Line for line, the listing below is to be transcribed exactly.

> [Raw data]

—————

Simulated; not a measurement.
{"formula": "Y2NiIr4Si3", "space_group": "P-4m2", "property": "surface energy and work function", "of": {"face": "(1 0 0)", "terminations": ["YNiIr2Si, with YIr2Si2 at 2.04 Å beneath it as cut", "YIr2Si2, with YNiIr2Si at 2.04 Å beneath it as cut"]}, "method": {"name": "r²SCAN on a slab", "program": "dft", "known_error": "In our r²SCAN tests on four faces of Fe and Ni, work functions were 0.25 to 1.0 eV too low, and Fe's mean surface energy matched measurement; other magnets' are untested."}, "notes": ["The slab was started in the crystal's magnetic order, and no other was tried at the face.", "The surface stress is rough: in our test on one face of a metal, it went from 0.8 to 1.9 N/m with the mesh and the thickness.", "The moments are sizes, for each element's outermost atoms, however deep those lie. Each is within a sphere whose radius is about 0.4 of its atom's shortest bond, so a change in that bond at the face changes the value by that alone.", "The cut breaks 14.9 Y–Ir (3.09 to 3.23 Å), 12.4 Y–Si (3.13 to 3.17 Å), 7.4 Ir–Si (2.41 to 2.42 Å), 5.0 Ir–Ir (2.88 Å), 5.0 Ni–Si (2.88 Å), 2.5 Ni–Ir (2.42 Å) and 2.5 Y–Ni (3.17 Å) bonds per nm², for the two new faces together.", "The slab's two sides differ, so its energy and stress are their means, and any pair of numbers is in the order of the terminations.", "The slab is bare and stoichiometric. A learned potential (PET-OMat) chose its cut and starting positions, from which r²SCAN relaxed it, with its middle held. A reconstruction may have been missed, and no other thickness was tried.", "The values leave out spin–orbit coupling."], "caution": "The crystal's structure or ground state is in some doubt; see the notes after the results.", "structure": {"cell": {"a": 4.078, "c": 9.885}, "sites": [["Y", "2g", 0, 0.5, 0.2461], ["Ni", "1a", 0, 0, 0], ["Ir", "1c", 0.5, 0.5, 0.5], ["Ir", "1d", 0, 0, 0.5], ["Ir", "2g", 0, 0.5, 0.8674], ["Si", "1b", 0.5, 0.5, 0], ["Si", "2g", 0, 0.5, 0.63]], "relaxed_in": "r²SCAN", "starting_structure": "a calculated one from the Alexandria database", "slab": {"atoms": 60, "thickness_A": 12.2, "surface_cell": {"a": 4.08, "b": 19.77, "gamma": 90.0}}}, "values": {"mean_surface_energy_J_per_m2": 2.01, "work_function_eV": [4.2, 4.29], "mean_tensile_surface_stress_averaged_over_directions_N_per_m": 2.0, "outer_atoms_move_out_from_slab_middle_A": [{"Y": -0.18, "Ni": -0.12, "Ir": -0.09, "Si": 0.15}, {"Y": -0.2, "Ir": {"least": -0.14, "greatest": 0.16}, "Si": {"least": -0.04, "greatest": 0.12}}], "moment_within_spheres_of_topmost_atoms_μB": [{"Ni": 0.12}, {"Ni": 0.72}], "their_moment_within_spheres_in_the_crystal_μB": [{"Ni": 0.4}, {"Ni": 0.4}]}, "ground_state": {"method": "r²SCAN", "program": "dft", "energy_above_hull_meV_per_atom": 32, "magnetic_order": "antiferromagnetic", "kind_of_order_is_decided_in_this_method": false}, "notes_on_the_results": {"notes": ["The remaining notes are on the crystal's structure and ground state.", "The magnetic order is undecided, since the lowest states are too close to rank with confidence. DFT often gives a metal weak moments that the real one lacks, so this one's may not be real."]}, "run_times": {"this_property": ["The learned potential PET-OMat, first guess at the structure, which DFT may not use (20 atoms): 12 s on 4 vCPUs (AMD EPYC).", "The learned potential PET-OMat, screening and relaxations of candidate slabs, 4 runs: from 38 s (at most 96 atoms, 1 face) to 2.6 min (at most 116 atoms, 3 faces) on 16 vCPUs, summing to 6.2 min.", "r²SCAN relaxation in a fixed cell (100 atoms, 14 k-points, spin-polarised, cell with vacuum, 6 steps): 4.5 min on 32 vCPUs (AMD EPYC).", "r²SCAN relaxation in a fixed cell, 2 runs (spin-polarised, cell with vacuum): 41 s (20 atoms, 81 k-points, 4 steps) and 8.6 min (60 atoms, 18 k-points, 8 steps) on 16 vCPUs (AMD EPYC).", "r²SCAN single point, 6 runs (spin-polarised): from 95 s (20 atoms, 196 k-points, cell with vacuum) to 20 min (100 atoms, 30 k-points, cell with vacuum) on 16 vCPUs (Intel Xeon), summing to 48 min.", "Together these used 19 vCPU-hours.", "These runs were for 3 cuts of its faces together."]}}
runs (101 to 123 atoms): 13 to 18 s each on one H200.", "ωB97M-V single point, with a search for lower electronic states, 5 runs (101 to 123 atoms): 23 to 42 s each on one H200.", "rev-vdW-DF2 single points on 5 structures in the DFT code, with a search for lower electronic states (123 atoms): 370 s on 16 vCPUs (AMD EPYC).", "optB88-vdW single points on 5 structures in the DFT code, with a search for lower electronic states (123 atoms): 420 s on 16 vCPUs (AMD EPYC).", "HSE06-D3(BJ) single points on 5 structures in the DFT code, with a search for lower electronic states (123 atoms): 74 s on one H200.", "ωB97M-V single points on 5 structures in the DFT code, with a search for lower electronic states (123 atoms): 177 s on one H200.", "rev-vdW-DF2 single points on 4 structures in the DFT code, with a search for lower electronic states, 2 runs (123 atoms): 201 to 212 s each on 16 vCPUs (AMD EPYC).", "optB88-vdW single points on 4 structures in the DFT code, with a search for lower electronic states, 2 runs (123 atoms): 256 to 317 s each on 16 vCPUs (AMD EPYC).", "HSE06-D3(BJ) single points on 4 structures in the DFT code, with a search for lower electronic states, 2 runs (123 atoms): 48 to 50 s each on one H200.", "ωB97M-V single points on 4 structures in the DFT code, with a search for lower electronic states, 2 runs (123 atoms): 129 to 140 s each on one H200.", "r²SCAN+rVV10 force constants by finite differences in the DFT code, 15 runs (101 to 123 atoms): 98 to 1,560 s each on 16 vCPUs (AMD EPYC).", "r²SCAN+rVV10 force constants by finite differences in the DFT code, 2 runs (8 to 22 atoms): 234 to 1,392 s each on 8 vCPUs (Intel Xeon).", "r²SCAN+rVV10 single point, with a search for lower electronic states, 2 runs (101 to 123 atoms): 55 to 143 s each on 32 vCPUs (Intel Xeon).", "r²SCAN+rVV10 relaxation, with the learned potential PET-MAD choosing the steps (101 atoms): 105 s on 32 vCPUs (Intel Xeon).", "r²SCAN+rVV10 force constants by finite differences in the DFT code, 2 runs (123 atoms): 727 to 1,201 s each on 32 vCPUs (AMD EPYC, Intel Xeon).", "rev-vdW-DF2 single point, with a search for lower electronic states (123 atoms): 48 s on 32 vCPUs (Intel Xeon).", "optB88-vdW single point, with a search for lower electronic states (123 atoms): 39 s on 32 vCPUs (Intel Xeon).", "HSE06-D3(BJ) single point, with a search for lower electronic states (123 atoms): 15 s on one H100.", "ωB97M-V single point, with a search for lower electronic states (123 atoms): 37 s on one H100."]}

—————

> [Your response]
Simulated; not a measurement.
{"formula": "Y2NiIr4Si3", "space_group": "P-4m2", "property": "surface energy and work function", "of": {"face": "(1 0 0)", "terminations": ["YNiIr2Si, with YIr2Si2 at 2.04 Å beneath it as cut", "YIr2Si2, with YNiIr2Si at 2.04 Å beneath it as cut"]}, "method": {"name": "r²SCAN on a slab", "program": "dft", "known_error": "In our r²SCAN tests on four faces of Fe and Ni, work functions were 0.25 to 1.0 eV too low, and Fe's mean surface energy matched measurement; other magnets' are untested."}, "notes": ["The slab was started in the crystal's magnetic order, and no other was tried at the face.", "The surface stress is rough: in our test on one face of a metal, it went from 0.8 to 1.9 N/m with the mesh and the thickness.", "The moments are sizes, for each element's outermost atoms, however deep those lie. Each is within a sphere whose radius is about 0.4 of its atom's shortest bond, so a change in that bond at the face changes the value by that alone.", "The cut breaks 14.9 Y–Ir (3.09 to 3.23 Å), 12.4 Y–Si (3.13 to 3.17 Å), 7.4 Ir–Si (2.41 to 2.42 Å), 5.0 Ir–Ir (2.88 Å), 5.0 Ni–Si (2.88 Å), 2.5 Ni–Ir (2.42 Å) and 2.5 Y–Ni (3.17 Å) bonds per nm², for the two new faces together.", "The slab's two sides differ, so its energy and stress are their means, and any pair of numbers is in the order of the terminations.", "The slab is bare and stoichiometric. A learned potential (PET-OMat) chose its cut and starting positions, from which r²SCAN relaxed it, with its middle held. A reconstruction may have been missed, and no other thickness was tried.", "The values leave out spin–orbit coupling."], "caution": "The crystal's structure or ground state is in some doubt; see the notes after the results.", "structure": {"cell": {"a": 4.078, "c": 9.885}, "sites": [["Y", "2g", 0, 0.5, 0.2461], ["Ni", "1a", 0, 0, 0], ["Ir", "1c", 0.5, 0.5, 0.5], ["Ir", "1d", 0, 0, 0.5], ["Ir", "2g", 0, 0.5, 0.8674], ["Si", "1b", 0.5, 0.5, 0], ["Si", "2g", 0, 0.5, 0.63]], "relaxed_in": "r²SCAN", "starting_structure": "a calculated one from the Alexandria database", "slab": {"atoms": 60, "thickness_A": 12.2, "surface_cell": {"a": 4.08, "b": 19.77, "gamma": 90.0}}}, "values": {"mean_surface_energy_J_per_m2": 2.01, "work_function_eV": [4.2, 4.29], "mean_tensile_surface_stress_averaged_over_directions_N_per_m": 2.0, "outer_atoms_move_out_from_slab_middle_A": [{"Y": -0.18, "Ni": -0.12, "Ir": -0.09, "Si": 0.15}, {"Y": -0.2, "Ir": {"least": -0.14, "greatest": 0.16}, "Si": {"least": -0.04, "greatest": 0.12}}], "moment_within_spheres_of_topmost_atoms_μB": [{"Ni": 0.12}, {"Ni": 0.72}], "their_moment_within_spheres_in_the_crystal_μB": [{"Ni": 0.4}, {"Ni": 0.4}]}, "ground_state": {"method": "r²SCAN", "program": "dft", "energy_above_hull_meV_per_atom": 32, "magnetic_order": "antiferromagnetic", "kind_of_order_is_decided_in_this_method": false}, "notes_on_the_results": {"notes": ["The remaining notes are on the crystal's structure and ground state.", "The magnetic order is undecided, since the lowest states are too close to rank with confidence. DFT often gives a metal weak moments that the real one lacks, so this one's may not be real."]}, "run_times": {"this_property": ["The learned potential PET-OMat, first guess at the structure, which DFT may not use (20 atoms): 12 s on 4 vCPUs (AMD EPYC).", "The learned potential PET-OMat, screening and relaxations of candidate slabs, 4 runs: from 38 s (at most 96 atoms, 1 face) to 2.6 min (at most 116 atoms, 3 faces) on 16 vCPUs, summing to 6.2 min.", "r²SCAN relaxation in a fixed cell (100 atoms, 14 k-points, spin-polarised, cell with vacuum, 6 steps): 4.5 min on 32 vCPUs (AMD EPYC).", "r²SCAN relaxation in a fixed cell, 2 runs (spin-polarised, cell with vacuum): 41 s (20 atoms, 81 k-points, 4 steps) and 8.6 min (60 atoms, 18 k-points, 8 steps) on 16 vCPUs (AMD EPYC).", "r²SCAN single point, 6 runs (spin-polarised): from 95 s (20 atoms, 196 k-points, cell with vacuum) to 20 min (100 atoms, 30 k-points, cell with vacuum) on 16 vCPUs (Intel Xeon), summing to 48 min.", "Together these used 19 vCPU-hours.", "These runs were for 3 cuts of its faces together."]}}
runs (101 to 123 atoms): 13 to 18 s each on one H200.", "ωB97M-V single point, with a search for lower electronic states, 5 runs (101 to 123 atoms): 23 to 42 s each on one H200.", "rev-vdW-DF2 single points on 5 structures in the DFT code, with a search for lower electronic states (123 atoms): 370 s on 16 vCPUs (AMD EPYC).", "optB88-vdW single points on 5 structures in the DFT code, with a search for lower electronic states (123 atoms): 420 s on 16 vCPUs (AMD EPYC).", "HSE06-D3(BJ) single points on 5 structures in the DFT code, with a search for lower electronic states (123 atoms): 74 s on one H200.", "ωB97M-V single points on 5 structures in the DFT code, with a search for lower electronic states (123 atoms): 177 s on one H200.", "rev-vdW-DF2 single points on 4 structures in the DFT code, with a search for lower electronic states, 2 runs (123 atoms): 201 to 212 s each on 16 vCPUs (AMD EPYC).", "optB88-vdW single points on 4 structures in the DFT code, with a search for lower electronic states, 2 runs (123 atoms): 256 to 317 s each on 16 vCPUs (AMD EPYC).", "HSE06-D3(BJ) single points on 4 structures in the DFT code, with a search for lower electronic states, 2 runs (123 atoms): 48 to 50 s each on one H200.", "ωB97M-V single points on 4 structures in the DFT code, with a search for lower electronic states, 2 runs (123 atoms): 129 to 140 s each on one H200.", "r²SCAN+rVV10 force constants by finite differences in the DFT code, 15 runs (101 to 123 atoms): 98 to 1,560 s each on 16 vCPUs (AMD EPYC).", "r²SCAN+rVV10 force constants by finite differences in the DFT code, 2 runs (8 to 22 atoms): 234 to 1,392 s each on 8 vCPUs (Intel Xeon).", "r²SCAN+rVV10 single point, with a search for lower electronic states, 2 runs (101 to 123 atoms): 55 to 143 s each on 32 vCPUs (Intel Xeon).", "r²SCAN+rVV10 relaxation, with the learned potential PET-MAD choosing the steps (101 atoms): 105 s on 32 vCPUs (Intel Xeon).", "r²SCAN+rVV10 force constants by finite differences in the DFT code, 2 runs (123 atoms): 727 to 1,201 s each on 32 vCPUs (AMD EPYC, Intel Xeon).", "rev-vdW-DF2 single point, with a search for lower electronic states (123 atoms): 48 s on 32 vCPUs (Intel Xeon).", "optB88-vdW single point, with a search for lower electronic states (123 atoms): 39 s on 32 vCPUs (Intel Xeon).", "HSE06-D3(BJ) single point, with a search for lower electronic states (123 atoms): 15 s on one H100.", "ωB97M-V single point, with a search for lower electronic states (123 atoms): 37 s on one H100."]}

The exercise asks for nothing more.